Even though El Niño isn’t expected to hit until winter, experts are saying that it’s not too early to begin thinking about protecting a home or property from the storm.
Throughout much of the United States, the cold and wet of winter can wreak havoc on a roof. Not only can dampness lead to mold and mildew, but if enough snow piles up on a roof, that roof can even cave in.
This leads homeowners to seek out other solutions, from installing steel roofing to getting new insulation to prevent ice dams.
“It’s important that homeowners inspect their roofs for potential risks such as shingles that are missing, damaged or worn out,” says Ray Farmer, President, American Metal Roofs. “With the growing trend of homeowners purchasing and installing metal roofing systems, this is reducing the amount of failed roofing scenarios. Having a metal roof installed without doing your homework on the contractor can lead to potential installation concerns. Choosing a metal roofing contractor will be one of the most important decisions the homeowner will make.”
California, especially, is expected to get hit hard, and roofing contractors are already booked to perform repairs and upgrades in anticipation.
Forecasts are calling for a wet and rainy winter throughout the Bay Area, and that’s led to a big problem for many people. Namely, some local roofers are already booked through to 2016.
In fact, many companies reported to NBC Bay Area that their phones began ringing back in May. A few have even had to let potential customers down by letting them know they couldn’t help them until next year.
Homeowner Melissa Crosby said that the upcoming storm may be what motivated people to make the call.

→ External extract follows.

* AlBN2 (No. 160), Si atom occupying a N lattice site (site 4 of 4), 1 out of 16: PBEsol (remark: doubtful: it includes the strain energy of another functional's geometry) substitution energy 6.44 eV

“I think it needed to be done, but El Niño sped up the process,” Crosby told NBC Bay Area.
According to one Bay Area contractor, the last time El Niño caused this kind of demand for roofing repairs was in the winter of 1997 to 1998. That was the year that the Bay Area saw record rainfall.
The Press Enterprise reports that El Niño systems are typically caused by warmer-than-usual waters in the Pacific Ocean. That heat, in turn, leads to more rain during the winter.
According to the National Weather Service, there is a more than 90% chance that El Niño will continue throughout the Northern Hemisphere this winter. They also predict an 85% chance that the storm could last into the early spring.